AND THE ICING ON THE CAKE

What’s more, not satisfied with its 50%, Iraq obtained in 1951 the following advantages in its agreement with its mother-company (Iraq Petroleum Co.) and its diverse subsidiaries:

  • That a certain number of Iraqi citizens have seats on the governing boards of each of the companies;
  • That the companies erect and maintain at their own costs a petroleum technical school near the primary wells at Kirkuk;
  • That the companies also defray the costs for postsecondary studies, at European universities, for 50 young Iraqis a year;
  • Finally, that a foreigner only be allowed to hold a position, at any level of the oil industry, if the Ministry of the Economy first confirms that no Iraqi is qualified to fill the post.

We can admit that this arrangement might get us dreaming of the possibilities. A dream in which you can hear teeth grinding.

At home, it was also immediately after the war that the “phenomenal and unprecedented development” (from electoral slogans in 1948, ’52 and ’56) started.

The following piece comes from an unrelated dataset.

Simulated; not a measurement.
{"reaction": "[CrO₂(OH)₂] + HF ⇌ [CrO₂F(OH)] + H₂O", "what": "Exchange of hydroxide, oxide or water for HF, to give Cr(VI) with 1 × fluoride, at a net charge of 0", "ligand": {"name": "fluoride", "as_a_neutral_molecule": "HF", "SMILES_without_its_movable_protons,_and_with_its_donors_numbered": "[F-:1]"}, "about": "An equilibrium in water at 25 °C and infinite dilution, of the sort that decides what wet etches, cleans and polishes dissolve and keep in solution. A complex here has one central atom, and is given in its lowest form found, with whatever number of bound waters that has. Ions and ligands are crossed to fill series, so many of these species would really precipitate, polymerise or react further, or form too slowly to be seen, and none of that is considered.", "series": ["Exchange of hydroxide, oxide or water for HF, to give M(VI) with 1 × fluoride, at a net charge of 0", "Exchange of hydroxide, oxide or water for L, with a charge of 0, to give Cr(VI) with 1 × L, at a net charge of 0", "Exchange of hydroxide, oxide or water for HF, to give Cr(VI) with n × fluoride, at a net charge of 0", "Exchange of hydroxide, oxide or water for HF, to give Cr(VI) with 1 × fluoride, at a net charge of q"], "method": {"solvent": "There are two models of the water, both inside a continuum. The fuller one gives each solute 12 explicit outer waters, beyond any that are bound to its centre. The other has no outer waters. The continuum has no hydrogen bonds, and hydrates small or highly charged ions too weakly, so without outer waters a reaction that neutralises charge is often too favourable by many powers of ten.", "structures": "The learned potential OrbMol-v2, with a cheap continuum and corrections from DFT, searched the number of bound waters, the donors, the protons' places, the shape and the conformation. The lowest forms were then relaxed in B3LYP-D4 by PySCF, in C-PCM water with SMD's radii, with def2-SVP on H to F, def2-TZVP on heavier atoms (less the main groups' f functions), and diffuse functions on N, chalcogens and halogens. They were ranked by their free energy in ωB97M-V, the main method, less 8 kJ/mol for each bound water, which is our estimate of its gain from outer waters. The lowest was given outer waters, as were any close second and any likely form with one or two more bound waters, which may last only among outer ones. The lowest of those was then taken, by that method and the potential's vibrations. It's used in every method. The model with no outer waters uses the form from which that cluster was begun, which needn't be its own lowest. Except under its clusters, a species is described below as it is with no outer waters.", "outer_waters": "The learned potential searched about 250 arrangements of the outer waters on that form, and B3LYP-D4 relaxed the whole of the likeliest cluster in which the solute keeps its protons and ligands. Its vibrations are from one-sided differences of DFT's forces, less the potential's estimate of their anharmonic error. A solute X has the chemical potential of X(H₂O)₁₂, less that of (H₂O)₁₂ at a twelfth of the liquid's concentration. One minimum so stands for the liquid's many arrangements. The solute's conformation isn't searched again among the waters, so it may keep an inner hydrogen bond that they would really open. A free ligand, or an ion with only water's ligands, has the mean of up to three independent searches. Any CCSD(T) value with outer waters is ωB97M-V's, plus what CCSD(T) changes in the reaction without them, in which each proton is for this counted as H₃O⁺ less H₂O. There is none if a species has another form among the waters.", "free_energies": "All methods share the terms for nuclear motion: a rigid rotor with B3LYP-D4's unscaled harmonic vibrations, from differences of its forces, with Grimme's free-rotor entropy for modes under about 100 cm⁻¹. Small imaginary wavenumbers, which waters' nearly free turns often give, count as real. The terms include the spin's multiplicity and the symmetry number, which for a complex and its clusters is that of its donors on the nearest ideal polyhedron, halved if it's chiral and its ligand isn't. A linear complex has the whole molecule's, if that is larger. Other forms, conformers and orbital degeneracy aren't counted. Solutes are at 1 mol/L, and water is the pure liquid.", "energies": "Final energies are single points by PySCF, in the def2-TZVPD basis with density fitting, in SMD's continuum of water at 25 °C, with SMD18's radii for Br and I and at least 2 Å for each metal. Elements past Kr have def2's scalar-relativistic core potentials, and there is no other relativity, no spin–orbit coupling and no counterpoise correction. The second continuum is C-PCM, with 1.2 times the van der Waals radii (1.32 Å for H, and at least 2.4 Å for metals) and no surface tensions. The values in a vacuum are on the same structures. There most ions with two or more negative charges don't bind their last electrons, which only the basis holds in. CCSD(T) is a composite estimate of its basis limit in a vacuum, with ωB97M-V's solvation energy added: Hartree–Fock in quadruple zeta, MP2's correlation extrapolated from triple and quadruple zeta (both by PySCF), and Psi4's DLPNO-CCSD(T) less its local MP2 in triple zeta, with its normal cut-offs, but for a tight one on pairs and looser ones on triples. The bases are jun-cc-pV(n+d)Z for H, B to F and Al to Cl, cc-pwCVnZ for the d block, and aug-cc-pwCVnZ less its highest diffuse shell for the heavier p block, with core potentials from Cu on. The d block's outer cores and the heavier p block's d shells are correlated, and other cores are frozen. On 14 small reactions of ours, the local approximation was 0.014 eV (0.6% of their mean size) from canonical CCSD(T) on average, and at most 0.04 eV (3%), and bound every complex a little too weakly.", "water": "With outer waters, a water molecule's chemical potential is the step from (H₂O)₁₂ to (H₂O)₁₃, by the means of about 16 searches of each. Without them, it's that of one molecule in the continuum, at 55.34 mol/L.", "properties": "Charges, spins and Wiberg's bond orders are of ωB97M-V's orbitals in SMD, in intrinsic atomic orbitals that are built on the free atoms' Hartree–Fock orbitals. The frontier levels are that calculation's too, where the lowest empty one is often a diffuse state, and the dipole is about the centre of mass.", "tests": "Of 210 species that were searched again with twice the starts, 7 came out over 14 kJ/mol lower with outer waters, which is 2.5 powers of ten in a constant, and 5 as much higher. The largest fall was 20 kJ/mol. Of 893 searches of outer waters on ions that had several, 4 ended over 25 kJ/mol above another. Such a stray is left out, but wouldn't be noticed in a complex with a ligand, which has only one. In 91 reactions with no outer waters, ωB97M-V/def2-QZVPPD was 3.0 kJ/mol from the main method on average (4.7% of their free energies' mean size). In 91 reactions with no outer waters, ωB97M-V by Psi4 was 0.9 kJ/mol from the main method on average (1.4% of their free energies' mean size).", "runs": "The runs below include those on rival forms, whose warnings needn't apply to the forms that are used."}, "doubts": ["Some of these results are doubtful; see the notes after them."], "no_value_with_outer_waters": "No cluster of [CrO₂F(OH)] lasted in DFT: in 5 attempts, a hydroxide or hydronium ion split off.", "results": [{"model": "with no outer waters", "equation": "[CrO₂(OH)₂] + HF ⇌ [CrO₂F(OH)] + H₂O", "known_error": "We found too few measured constants of this sort to check it. As a rough guide, this is the check of our binding constants. Against 287 binding constants that were measured, or follow from measured constants, ωB97M-V's values with no outer waters were 8.1 powers of ten off on average (232% of their mean size), with a mean error of +8.0.", "log₁₀ K of exchange": {"ωB97M-V": 1.5, "PBE0-D3(BJ)": 1.0, "r²SCAN-D4": 1.6, "LC-ωPBE-D3(BJ)": 2.1, "CCSD(T)": 1.0}, "agreement": "The 5 methods agree in sign, and span 1.1, or 73% of ωB97M-V's value. They share the structures and the model of the water, whose errors aren't in that spread.", "in_another_continuum": {"ωB97M-V in C-PCM": 0.8}}], "free_energy's_parts_kJ_per_mol": {"ωB97M-V energy in a vacuum": -22.1, "ωB97M-V SMD solvation": 5.4, "B3LYP-D4 nuclear motion, with spin and symmetry": 8.4, "total with no outer waters": -8.4}, "species": [{"species": "[CrO₂(OH)₂]", "spin": "singlet", "coordination_number": 4, "shape": "tetrahedral", "bonds_to_the_centre": [{"donor": "O", "B3LYP-D4_lengths_Å": [1.563, 1.567], "ωB97M-V_bond_orders": [1.8, 1.78]}, {"donor": "OH", "B3LYP-D4_lengths_Å": [1.745, 1.745], "ωB97M-V_bond_orders": [0.86, 0.86]}], "ωB97M-V_charges_e": {"Cr": 1.5, "OH, on average": -0.29, "O, on average": -0.46}, "most_positive_proton": {"on": "O", "ωB97M-V_charge_e": 0.434, "B3LYP-D4_bond_length_Å": 0.977}, "ωB97M-V_levels_eV": {"highest filled": -11.631, "lowest empty": -1.457}, "ωB97M-V_dipole_D": 4.9, "ωB97M-V_SMD_solvation_energy_kJ_per_mol": -52.8, "CCSD_T1_diagnostic": 0.0364, "B3LYP-D4_zero_point_energy_kJ_per_mol": 88.1, "symmetry_number": 2, "searched": {"relaxations by the learned potential": 264, "constitutions ranked by DFT": 10, "forms that DFT began to relax": 7}, "its_clusters_with_outer_waters": [{"hydrogen_bonds_given_to_the_outer_waters": 2, "hydrogen_bonds_taken_from_them": 3, "ωB97M-V_charge_on_them_e": 0.17, "B3LYP-D4_bonds_to_the_centre_Å": {"O": [1.57, 1.574], "OH": [1.712, 1.745]}, "ωB97M-V_chemical_potential_less_that_with_no_outer_waters_kJ_per_mol": 12.2}, {"hydrogen_bonds_given_to_the_outer_waters": 2, "hydrogen_bonds_taken_from_them": 3, "ωB97M-V_charge_on_them_e": 0.18, "B3LYP-D4_bonds_to_the_centre_Å": {"O": [1.571, 1.579], "OH": [1.722, 1.729]}, "ωB97M-V_chemical_potential_less_that_with_no_outer_waters_kJ_per_mol": 8.1}]}, {"species": "HF", "spin": "singlet", "most_positive_proton": {"on": "F", "ωB97M-V_charge_e": 0.511, "B3LYP-D4_bond_length_Å": 0.936}, "ωB97M-V_most_negative_donor's_charge_e": -0.51, "ωB97M-V_levels_eV": {"highest filled": -14.327, "lowest empty": 2.126}, "ωB97M-V_dipole_D": 2.17, "ωB97M-V_SMD_solvation_energy_kJ_per_mol": -17.9, "CCSD_T1_diagnostic": 0.01, "B3LYP-D4_zero_point_energy_kJ_per_mol": 23.4, "symmetry_number": 1, "searched": {"relaxations by the learned potential": 88, "constitutions ranked by DFT": 1, "forms that DFT began to relax": 1}, "its_clusters_with_outer_waters": [{"hydrogen_bonds_given_to_the_outer_waters": 1, "hydrogen_bonds_taken_from_them": 2, "ωB97M-V_charge_on_them_e": 0.17, "ωB97M-V_chemical_potential_less_that_with_no_outer_waters_kJ_per_mol": -12.1}, {"hydrogen_bonds_given_to_the_outer_waters": 1, "hydrogen_bonds_taken_from_them": 1, "ωB97M-V_charge_on_them_e": 0.16, "ωB97M-V_chemical_potential_less_that_with_no_outer_waters_kJ_per_mol": -9.1}, {"hydrogen_bonds_given_to_the_outer_waters": 1, "hydrogen_bonds_taken_from_them": 2, "ωB97M-V_charge_on_them_e": 0.17, "ωB97M-V_chemical_potential_less_that_with_no_outer_waters_kJ_per_mol": -8.6}]}, {"species": "[CrO₂F(OH)]", "spin": "singlet", "coordination_number": 4, "shape": "tetrahedral", "bonds_to_the_centre": [{"donor": "F", "B3LYP-D4_lengths_Å": [1.74], "ωB97M-V_bond_orders": [0.64]}, {"donor": "O", "B3LYP-D4_lengths_Å": [1.556, 1.559], "ωB97M-V_bond_orders": [1.85, 1.83]}, {"donor": "OH", "B3LYP-D4_lengths_Å": [1.725], "ωB97M-V_bond_orders": [0.94]}], "ωB97M-V_charges_e": {"Cr": 1.55, "F": -0.49, "OH": -0.23, "O, on average": -0.41}, "most_positive_proton": {"on": "O", "ωB97M-V_charge_e": 0.445, "B3LYP-D4_bond_length_Å": 0.98}, "ωB97M-V_levels_eV": {"highest filled": -12.157, "lowest empty": -1.9}, "ωB97M-V_dipole_D": 3.53, "ωB97M-V_SMD_solvation_energy_kJ_per_mol": -34.5, "CCSD_T1_diagnostic": 0.0364, "B3LYP-D4_zero_point_energy_kJ_per_mol": 59.3, "symmetry_number": 1, "searched": {"relaxations by the learned potential": 132, "constitutions ranked by DFT": 2, "forms that DFT began to relax": 6}, "B3LYP-D4_harmonic_wavenumbers_cm⁻¹": "216 261 289 314 380 408 687 756 794 1070 1079 3665", "B3LYP-D4_atoms_Å": "Cr 0.000 0.000 0.000; F 0.361 0.608 1.590; O 1.450 -0.106 -0.927; O -0.967 0.986 -0.724; O -0.672 -1.398 0.130; H 1.916 -0.969 -0.920"}], "notes_on_the_results": {"doubts": ["[CrO₂(OH)₂]: CCSD's T1 diagnostic is large, at 0.036, so CCSD(T) is less sure than usual.", "[CrO₂(OH)₂]: Other clusters with outer waters were dropped as DFT relaxed them (in 6 attempts, a hydroxide or hydronium ion split off), so any that lasted may be untypical.", "[CrO₂F(OH)]: CCSD's T1 diagnostic is large, at 0.036, so CCSD(T) is less sure than usual."]}, "run_times": ["a search by a learned potential (OrbMol-v2, with a cheap continuum), with single points by B3LYP-D4 in C-PCM water in PySCF, 3 runs (2 to 13 atoms): 18 to 126 s each on 8 vCPUs (AMD EPYC).", "relaxation of the likeliest forms by B3LYP-D4 in C-PCM water, in PySCF, 5 runs (2 to 10 atoms): 16 to 197 s each on 4 vCPUs (AMD EPYC).", "a search by a learned potential (OrbMol-v2, with a cheap continuum), with single points and forces by B3LYP-D4 in C-PCM water in PySCF, 2 runs (9 to 13 atoms): 76 to 96 s each on 8 vCPUs (Intel Xeon).", "vibrations by B3LYP-D4 in C-PCM water, in PySCF, 4 runs (2 to 7 atoms): 5 to 105 s each on 4 vCPUs (AMD EPYC).", "def2-TZVPD single points in PySCF, in four functionals in SMD water, and in ωB97M-V also in C-PCM and a vacuum, 7 runs (2 to 10 atoms): 9 to 227 s each on 4 vCPUs (AMD EPYC).", "a search for forms with more bound waters by a learned potential (OrbMol-v2, with a cheap continuum), with single points by B3LYP-D4 in C-PCM water in PySCF, 2 runs (9 to 10 atoms): 18 to 20 s each on 8 vCPUs (AMD EPYC).", "a search of outer waters by a learned potential (OrbMol-v2, with a cheap continuum), 8 runs (38 to 45 atoms): 374 to 795 s each on 32 vCPUs (AMD EPYC, Intel Xeon).", "relaxation with outer waters by B3LYP-D4 in C-PCM water, in PySCF, 13 runs (38 to 45 atoms): 313 to 2,884 s each on 16 vCPUs (AMD EPYC, Intel Xeon).", "a search of outer waters by a learned potential (OrbMol-v2, with a cheap continuum), with a closed-shell stand-in for the centre, 5 runs (42 to 45 atoms): 699 to 1,549 s each on 32 vCPUs (AMD EPYC).", "vibrations with outer waters by B3LYP-D4 in C-PCM water, in PySCF, 5 runs (38 to 43 atoms): 856 to 2,006 s each on 32 vCPUs (AMD EPYC, Intel Xeon).", "def2-TZVPD single points in PySCF, in three functionals in SMD water, 2 runs (43 atoms): 872 to 1,021 s each on 16 vCPUs (AMD EPYC).", "def2-TZVPD single points in PySCF, in three functionals in SMD water, 3 runs (38 atoms): 551 to 857 s each on 8 vCPUs (AMD EPYC, Intel Xeon)."]}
0.9481], ["O", 0.1776, 0.87, 0.9511], ["O", 0.1253, 0.6344, 0.965], ["O", 0.2823, 0.8112, 0.6778], ["Hf", 0.3163, 0.8604, 0.9089], ["Y", 0.6053, 0.013, 0.7286], ["Hf", 0.8286, 0.5059, 0.8948], ["O", 0.9035, 0.7503, 0.8114], ["Y", 0.1924, 0.163, 0.6474], ["O", 0.3693, 0.1463, 0.5168], ["Y", 0.5521, 0.5156, 0.8156], ["O", 0.1909, 0.9592, 0.8743], ["O", 0.7072, 0.9845, 0.7872], ["O", 0.7001, 0.5288, 0.7699], ["O", 0.9312, 0.4609, 0.6926], ["Hf", 0.7839, 0.0351, 0.8453], ["O", 0.2517, 0.1214, 0.7108], ["O", 0.8425, 0.3625, 0.5007], ["O", 0.2309, 0.6999, 0.8736], ["O", 0.0903, 0.9328, 0.5781], ["O", 0.7156, 0.8385, 0.5274], ["O", 0.8996, 0.6456, 0.919], ["O", 0.0706, 0.1357, 0.8868], ["O", 0.3855, 0.4343, 0.5836], ["O", 0.3045, 0.0117, 0.6103], ["Y", 0.2343, 0.1343, 0.846], ["Hf", 0.5072, 0.1847, 0.8139], ["Y", 0.9951, 0.2918, 0.5786], ["O", 0.0421, 0.4918, 0.8853], ["O", 0.6131, 0.3383, 0.5998], ["O", 0.6324, 0.3155, 0.8203], ["O", 0.0129, 0.5662, 0.766], ["O", 0.2168, 0.315, 0.906], ["O", 0.9005, 0.6346, 0.6442], ["Hf", 0.2446, 0.6432, 0.6505], ["O", 0.4046, 0.8684, 0.8548], ["O", 0.9235, 0.9754, 0.8003], ["Hf", 0.8622, 0.6036, 0.7859], ["O", 0.3994, 0.2263, 0.8604], ["O", 0.4473, 0.9787, 0.6876], ["Hf", 0.6744, 0.689, 0.565], ["O", 0.5174, 0.6899, 0.5913], ["O", 0.192, 0.5795, 0.7031], ["Hf", 0.1891, 0.882, 0.6273], ["O", 0.757, 0.5824, 0.5247], ["O", 0.6252, 0.7956, 0.6838], ["O", 0.6341, 0.1051, 0.4992], ["O", 0.6726, 0.7715, 0.7794], ["Hf", 0.0767, 0.6491, 0.9048], ["O", 0.9152, 0.9962, 0.5213], ["O", 0.0243, 0.8084, 0.8873], ["O", 0.8663, 0.3308, 0.8801], ["O", 0.7166, 0.1433, 0.8883], ["O", 0.4735, 0.4026, 0.7689], ["Hf", 0.7396, 0.4219, 0.5519], ["O", 0.8713, 0.1754, 0.8186]]}, "definitions": "The barrier for holes is the channel's valence edge less the insulator's, and that for electrons is the insulator's conduction edge less the channel's. By our own rule, the glass's valence edge passes over one filled level for every 20 anions, which in oxides usually puts it 0.2 to 0.7 eV under the highest, and with nitrogen can put it further. Its conduction edge passes over up to as many empty levels that are spread over fewer than ten atoms.", "run_times": ["r²SCAN and HSE06 on the channel's crystal in our DFT code (8 atoms): 28 s on 16 vCPUs (AMD EPYC).", "melt, quench and vibrations of the glass with PET-MAD, 6 runs (98 atoms): 840 to 2,574 s each on 4 vCPUs (AMD EPYC, Intel Xeon).", "r²SCAN relaxation of the glass in our DFT code, 6 runs (98 atoms): 110 to 1,325 s each on 16 vCPUs (AMD EPYC, Intel Xeon).", "levels of the glass in our DFT code, once with HSE06 and twice with dielectric-dependent PBE0, 6 runs (98 atoms): 412 to 1,794 s each on 16 vCPUs (AMD EPYC, Intel Xeon).", "melt and quench of the insulator on the channel with PET-MAD, 10 runs (240 atoms): 470 to 1,555 s each on 16 vCPUs (AMD EPYC, Intel Xeon).", "r²SCAN relaxation of the stack in our DFT code, 10 runs (240 atoms): 395 to 1,378 s each on 16 vCPUs (AMD EPYC, Intel Xeon)."]}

But no domestic Mossadegh rose to the moment. There was Mr. Georges Lapalme who, in ’52 I believe, spoke of Quebec as the “Iran of America.” Which, again ignoring the most clearly obvious differences between our cases, did not seem to have had a great effect.

This also means that after 15 years, in all sectors that have been exploited the longest (gold, asbestos, forests), we still do not exist, just as we did not before. By ripping out its heart and pulling like a ball-and-chain the ferocious hostility of its own government, labour has finally managed to secure salaries less inferior than those that used to be offered by the Americans and Ontarians. In the town of Asbestos, for example. That’s it.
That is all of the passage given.